WORK INSTRUCTION –
Answer these questions from the text on classical shadow and quantum state fidelity.
(a) What kind of functions can be predicted using classical shadow?
(b) What is $O$ replaced with in the linear function $Tr(O\hat{\rho})$ to give the quantum state fidelity?
(c) Which title and equation number are listed under "References"?

TEXT SECTION –

====

Using classical shadow(or refer to this post for basic things about classical shadow), we can predict linear functions like $Tr(O\hat{\rho})$ with number of copies(referred paper): $$ 2\log(2M/\delta)*\frac{34}{\epsilon^2}||O-tr(O)/2^n||^2_{shadow}\tag{1} $$
If I want to measure the fidelity of quantum states, that is, if $\rho$ is pure state, and $\hat{\rho}$ is the actual state, and I want to predict the fidelity between $\rho$ and $\hat{\rho}$. The formula for this fidelity is $Tr(\rho\hat{\rho})$ which can easily be deduced from the definition of fidelity $F(\rho,\sigma)=Tr\sqrt{\rho^{1/2}\sigma\rho^{1/2}}$. And we can replace the $O$ in linear function $Tr(O\hat{\rho})$ with $\rho$, so we change the fidelity function into $Tr(\rho\hat{\rho})$, i.e., the quantum state fidelity.
And there is a result in this paper(referred paper), with eq. (S16) said that with some cased, we can realize $||O-tr(O)/2^n||^2_{shadow}\le3Tr(O)^2$, which should be $3Tr(\rho)^2=3$ in my case of predicting the fidelity. So now eq.(1) becomes: $$ 2\log(2M/\delta)*\frac{34}{\epsilon^2}*3 $$ which has nothing to do with the dimension of quantum states? It seems really strange to me, so do I make some mistakes?
References
Predicting Many Properties of a Quantum System from Very Few Measurements Eq.(S13)

====

SUPPLIED MATERIAL –
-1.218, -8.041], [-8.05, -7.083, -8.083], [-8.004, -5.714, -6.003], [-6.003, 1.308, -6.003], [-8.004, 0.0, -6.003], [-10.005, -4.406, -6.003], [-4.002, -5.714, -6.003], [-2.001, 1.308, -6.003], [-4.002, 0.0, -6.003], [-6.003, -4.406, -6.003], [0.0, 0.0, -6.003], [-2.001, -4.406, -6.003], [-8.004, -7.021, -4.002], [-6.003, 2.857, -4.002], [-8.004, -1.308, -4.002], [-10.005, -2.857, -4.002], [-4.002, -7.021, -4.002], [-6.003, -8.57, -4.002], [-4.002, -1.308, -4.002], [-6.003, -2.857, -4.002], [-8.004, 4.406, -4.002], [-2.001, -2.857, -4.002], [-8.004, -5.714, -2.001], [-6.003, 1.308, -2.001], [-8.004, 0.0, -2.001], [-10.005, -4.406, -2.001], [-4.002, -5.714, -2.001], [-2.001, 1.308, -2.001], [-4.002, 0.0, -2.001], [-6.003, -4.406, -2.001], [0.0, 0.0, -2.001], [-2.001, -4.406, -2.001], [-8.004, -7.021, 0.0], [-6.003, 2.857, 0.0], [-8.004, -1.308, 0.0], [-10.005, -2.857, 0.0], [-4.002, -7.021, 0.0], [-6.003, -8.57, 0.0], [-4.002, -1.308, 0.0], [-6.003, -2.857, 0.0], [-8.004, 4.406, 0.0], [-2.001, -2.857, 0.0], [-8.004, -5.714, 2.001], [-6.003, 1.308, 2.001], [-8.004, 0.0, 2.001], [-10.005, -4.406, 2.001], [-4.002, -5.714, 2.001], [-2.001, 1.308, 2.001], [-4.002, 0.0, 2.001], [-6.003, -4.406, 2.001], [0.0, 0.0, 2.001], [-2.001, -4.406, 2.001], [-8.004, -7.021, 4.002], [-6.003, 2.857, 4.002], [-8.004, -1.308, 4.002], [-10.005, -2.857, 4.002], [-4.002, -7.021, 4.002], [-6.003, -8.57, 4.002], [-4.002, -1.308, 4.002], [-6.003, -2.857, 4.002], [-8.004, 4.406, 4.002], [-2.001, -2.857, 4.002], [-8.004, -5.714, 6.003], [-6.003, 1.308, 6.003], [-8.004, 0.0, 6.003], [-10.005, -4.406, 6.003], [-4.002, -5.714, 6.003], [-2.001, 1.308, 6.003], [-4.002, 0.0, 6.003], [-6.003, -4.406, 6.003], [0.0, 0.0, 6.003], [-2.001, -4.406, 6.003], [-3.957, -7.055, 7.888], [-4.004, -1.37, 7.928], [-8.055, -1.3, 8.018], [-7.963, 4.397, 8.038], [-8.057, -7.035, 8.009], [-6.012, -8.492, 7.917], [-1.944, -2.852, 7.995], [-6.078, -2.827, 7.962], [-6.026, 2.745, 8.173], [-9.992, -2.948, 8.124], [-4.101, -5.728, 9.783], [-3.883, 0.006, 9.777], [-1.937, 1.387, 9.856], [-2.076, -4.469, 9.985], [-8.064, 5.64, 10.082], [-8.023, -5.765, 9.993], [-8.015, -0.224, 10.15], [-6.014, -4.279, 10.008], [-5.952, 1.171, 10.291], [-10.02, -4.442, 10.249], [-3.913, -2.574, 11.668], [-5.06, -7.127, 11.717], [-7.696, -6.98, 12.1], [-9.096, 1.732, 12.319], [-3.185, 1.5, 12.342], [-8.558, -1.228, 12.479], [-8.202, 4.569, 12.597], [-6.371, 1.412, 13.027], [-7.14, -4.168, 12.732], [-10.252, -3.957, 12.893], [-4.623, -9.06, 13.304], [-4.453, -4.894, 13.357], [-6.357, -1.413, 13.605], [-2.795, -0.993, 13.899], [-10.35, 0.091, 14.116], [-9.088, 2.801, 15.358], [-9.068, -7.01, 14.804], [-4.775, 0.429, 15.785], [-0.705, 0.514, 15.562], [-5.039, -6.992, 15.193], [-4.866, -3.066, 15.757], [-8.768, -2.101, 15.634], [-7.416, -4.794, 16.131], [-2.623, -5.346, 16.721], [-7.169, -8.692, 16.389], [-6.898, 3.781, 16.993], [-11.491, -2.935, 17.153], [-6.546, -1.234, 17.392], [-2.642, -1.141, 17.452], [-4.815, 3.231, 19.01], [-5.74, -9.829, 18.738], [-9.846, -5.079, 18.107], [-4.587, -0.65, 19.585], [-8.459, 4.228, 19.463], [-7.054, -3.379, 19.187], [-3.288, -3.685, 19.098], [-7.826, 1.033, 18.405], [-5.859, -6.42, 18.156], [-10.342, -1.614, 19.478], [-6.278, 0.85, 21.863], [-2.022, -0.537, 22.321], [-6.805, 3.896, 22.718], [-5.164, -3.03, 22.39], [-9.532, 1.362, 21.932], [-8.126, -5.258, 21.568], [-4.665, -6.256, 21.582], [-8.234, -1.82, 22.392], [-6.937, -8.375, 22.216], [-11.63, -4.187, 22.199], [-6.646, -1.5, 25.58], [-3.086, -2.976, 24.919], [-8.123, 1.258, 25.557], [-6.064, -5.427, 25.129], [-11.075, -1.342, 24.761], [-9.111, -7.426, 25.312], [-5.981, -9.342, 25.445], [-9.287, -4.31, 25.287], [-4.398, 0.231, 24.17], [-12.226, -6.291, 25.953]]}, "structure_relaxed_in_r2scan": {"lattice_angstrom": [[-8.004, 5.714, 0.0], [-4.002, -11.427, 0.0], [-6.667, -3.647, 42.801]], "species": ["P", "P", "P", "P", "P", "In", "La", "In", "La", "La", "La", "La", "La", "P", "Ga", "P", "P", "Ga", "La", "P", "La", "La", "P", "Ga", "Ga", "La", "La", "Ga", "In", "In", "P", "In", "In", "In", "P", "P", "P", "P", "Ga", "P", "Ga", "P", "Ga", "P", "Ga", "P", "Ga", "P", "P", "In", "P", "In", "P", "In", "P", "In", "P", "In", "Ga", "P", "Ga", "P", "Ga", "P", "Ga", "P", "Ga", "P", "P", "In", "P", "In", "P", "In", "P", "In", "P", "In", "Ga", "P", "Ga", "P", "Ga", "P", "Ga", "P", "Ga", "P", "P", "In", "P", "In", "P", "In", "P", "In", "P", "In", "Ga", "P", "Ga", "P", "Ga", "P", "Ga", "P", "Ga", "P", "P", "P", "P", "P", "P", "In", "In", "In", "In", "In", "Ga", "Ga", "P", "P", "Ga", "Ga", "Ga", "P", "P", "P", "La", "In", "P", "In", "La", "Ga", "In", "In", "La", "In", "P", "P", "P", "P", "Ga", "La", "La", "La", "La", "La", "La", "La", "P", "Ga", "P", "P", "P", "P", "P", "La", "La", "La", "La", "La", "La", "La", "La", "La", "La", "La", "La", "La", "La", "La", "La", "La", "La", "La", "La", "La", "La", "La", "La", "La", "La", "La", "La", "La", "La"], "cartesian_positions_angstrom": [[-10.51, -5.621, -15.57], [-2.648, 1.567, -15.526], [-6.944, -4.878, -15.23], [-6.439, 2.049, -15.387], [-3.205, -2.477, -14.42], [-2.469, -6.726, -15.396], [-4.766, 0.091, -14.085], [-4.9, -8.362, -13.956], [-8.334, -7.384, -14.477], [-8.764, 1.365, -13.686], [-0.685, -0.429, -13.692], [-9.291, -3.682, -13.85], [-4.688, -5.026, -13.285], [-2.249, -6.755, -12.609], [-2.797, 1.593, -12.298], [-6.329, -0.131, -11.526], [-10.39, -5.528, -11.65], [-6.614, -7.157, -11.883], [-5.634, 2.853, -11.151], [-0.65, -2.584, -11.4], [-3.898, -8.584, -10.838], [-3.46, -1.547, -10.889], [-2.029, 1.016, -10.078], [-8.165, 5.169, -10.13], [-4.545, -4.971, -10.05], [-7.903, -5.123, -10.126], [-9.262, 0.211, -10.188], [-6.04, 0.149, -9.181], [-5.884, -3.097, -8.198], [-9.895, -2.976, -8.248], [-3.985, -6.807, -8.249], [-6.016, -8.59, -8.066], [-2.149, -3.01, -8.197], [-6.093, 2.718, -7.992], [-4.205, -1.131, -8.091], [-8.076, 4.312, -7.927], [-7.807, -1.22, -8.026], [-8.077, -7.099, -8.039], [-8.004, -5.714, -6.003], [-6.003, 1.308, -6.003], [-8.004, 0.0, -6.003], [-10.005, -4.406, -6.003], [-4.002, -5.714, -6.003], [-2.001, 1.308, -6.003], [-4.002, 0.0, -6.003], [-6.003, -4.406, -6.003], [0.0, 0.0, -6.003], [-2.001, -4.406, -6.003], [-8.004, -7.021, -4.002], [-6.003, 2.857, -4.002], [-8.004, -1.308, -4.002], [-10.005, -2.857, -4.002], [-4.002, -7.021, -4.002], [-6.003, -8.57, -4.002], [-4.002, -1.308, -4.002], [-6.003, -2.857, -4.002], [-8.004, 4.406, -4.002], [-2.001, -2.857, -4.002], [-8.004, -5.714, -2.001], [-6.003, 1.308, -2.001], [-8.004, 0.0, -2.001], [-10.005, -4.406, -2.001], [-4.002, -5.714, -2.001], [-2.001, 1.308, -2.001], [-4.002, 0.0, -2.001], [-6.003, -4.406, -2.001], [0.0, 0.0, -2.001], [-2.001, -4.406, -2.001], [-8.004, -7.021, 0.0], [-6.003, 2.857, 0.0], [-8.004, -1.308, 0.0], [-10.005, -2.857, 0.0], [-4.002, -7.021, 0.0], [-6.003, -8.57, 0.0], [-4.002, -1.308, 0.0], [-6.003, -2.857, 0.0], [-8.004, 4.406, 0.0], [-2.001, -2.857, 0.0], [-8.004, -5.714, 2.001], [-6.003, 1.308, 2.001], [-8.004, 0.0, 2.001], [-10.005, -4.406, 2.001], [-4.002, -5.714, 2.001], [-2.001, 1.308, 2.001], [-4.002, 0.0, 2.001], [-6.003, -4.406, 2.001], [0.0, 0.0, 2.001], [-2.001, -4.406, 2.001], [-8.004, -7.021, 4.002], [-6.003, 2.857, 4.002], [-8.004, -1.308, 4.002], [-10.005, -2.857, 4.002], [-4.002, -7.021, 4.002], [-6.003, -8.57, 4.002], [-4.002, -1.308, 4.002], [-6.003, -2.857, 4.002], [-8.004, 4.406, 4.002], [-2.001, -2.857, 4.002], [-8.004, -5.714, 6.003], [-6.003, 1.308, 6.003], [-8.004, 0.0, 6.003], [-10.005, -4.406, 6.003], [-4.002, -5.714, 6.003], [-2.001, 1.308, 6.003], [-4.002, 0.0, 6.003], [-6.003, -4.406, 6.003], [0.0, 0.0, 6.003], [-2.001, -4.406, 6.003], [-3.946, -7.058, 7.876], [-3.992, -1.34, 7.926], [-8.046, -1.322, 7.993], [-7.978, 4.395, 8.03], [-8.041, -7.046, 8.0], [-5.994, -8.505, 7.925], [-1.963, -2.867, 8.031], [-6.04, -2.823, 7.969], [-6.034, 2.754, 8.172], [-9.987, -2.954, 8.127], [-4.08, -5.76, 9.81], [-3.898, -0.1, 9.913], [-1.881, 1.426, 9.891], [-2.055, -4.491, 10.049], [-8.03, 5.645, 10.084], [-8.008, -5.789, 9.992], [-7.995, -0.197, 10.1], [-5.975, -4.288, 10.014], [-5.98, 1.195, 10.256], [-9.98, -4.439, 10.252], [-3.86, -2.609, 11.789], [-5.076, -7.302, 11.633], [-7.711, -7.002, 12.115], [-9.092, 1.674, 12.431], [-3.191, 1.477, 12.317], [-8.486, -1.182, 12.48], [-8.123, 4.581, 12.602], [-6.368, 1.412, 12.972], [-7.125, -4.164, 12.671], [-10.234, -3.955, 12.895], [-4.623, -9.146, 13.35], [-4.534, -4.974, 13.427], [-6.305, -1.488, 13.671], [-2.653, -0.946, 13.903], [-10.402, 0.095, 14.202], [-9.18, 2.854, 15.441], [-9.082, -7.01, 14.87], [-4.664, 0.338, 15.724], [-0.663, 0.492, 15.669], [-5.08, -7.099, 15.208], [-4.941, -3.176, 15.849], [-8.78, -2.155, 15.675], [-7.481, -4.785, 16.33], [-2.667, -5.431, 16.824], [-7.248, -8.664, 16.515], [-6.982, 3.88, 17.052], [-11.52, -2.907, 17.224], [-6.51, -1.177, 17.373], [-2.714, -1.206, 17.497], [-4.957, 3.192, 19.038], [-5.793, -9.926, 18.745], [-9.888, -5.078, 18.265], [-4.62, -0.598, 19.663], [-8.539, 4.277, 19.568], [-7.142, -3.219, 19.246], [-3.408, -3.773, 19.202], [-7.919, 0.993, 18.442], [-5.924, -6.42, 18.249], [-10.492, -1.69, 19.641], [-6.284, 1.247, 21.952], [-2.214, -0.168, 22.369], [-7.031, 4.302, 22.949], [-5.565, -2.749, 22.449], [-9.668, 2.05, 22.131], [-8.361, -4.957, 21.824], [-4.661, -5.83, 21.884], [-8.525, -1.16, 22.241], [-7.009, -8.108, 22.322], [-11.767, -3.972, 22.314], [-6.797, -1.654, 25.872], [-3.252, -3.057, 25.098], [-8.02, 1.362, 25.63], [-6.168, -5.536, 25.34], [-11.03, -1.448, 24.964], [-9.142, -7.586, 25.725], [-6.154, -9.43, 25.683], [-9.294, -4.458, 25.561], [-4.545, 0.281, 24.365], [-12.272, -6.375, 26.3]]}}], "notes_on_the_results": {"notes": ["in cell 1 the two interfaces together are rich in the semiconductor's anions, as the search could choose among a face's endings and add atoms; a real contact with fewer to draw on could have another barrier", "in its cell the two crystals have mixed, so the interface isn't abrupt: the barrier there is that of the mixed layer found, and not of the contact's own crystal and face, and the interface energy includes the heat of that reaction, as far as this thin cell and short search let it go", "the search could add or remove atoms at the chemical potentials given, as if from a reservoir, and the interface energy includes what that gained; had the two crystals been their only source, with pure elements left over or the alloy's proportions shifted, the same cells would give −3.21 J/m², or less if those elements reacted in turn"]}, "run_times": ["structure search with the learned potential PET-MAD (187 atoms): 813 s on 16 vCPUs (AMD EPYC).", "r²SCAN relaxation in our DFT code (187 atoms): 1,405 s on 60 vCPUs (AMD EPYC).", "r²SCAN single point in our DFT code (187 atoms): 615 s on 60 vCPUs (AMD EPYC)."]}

====

SOLUTION TO THE PROBLEM –
(a) Linear functions like $Tr(O\hat{\rho})$ can be predicted.
(b) $O$ is replaced with $\rho$.
(c) The title is "Predicting Many Properties of a Quantum System from Very Few Measurements", and the equation number is Eq.(S13).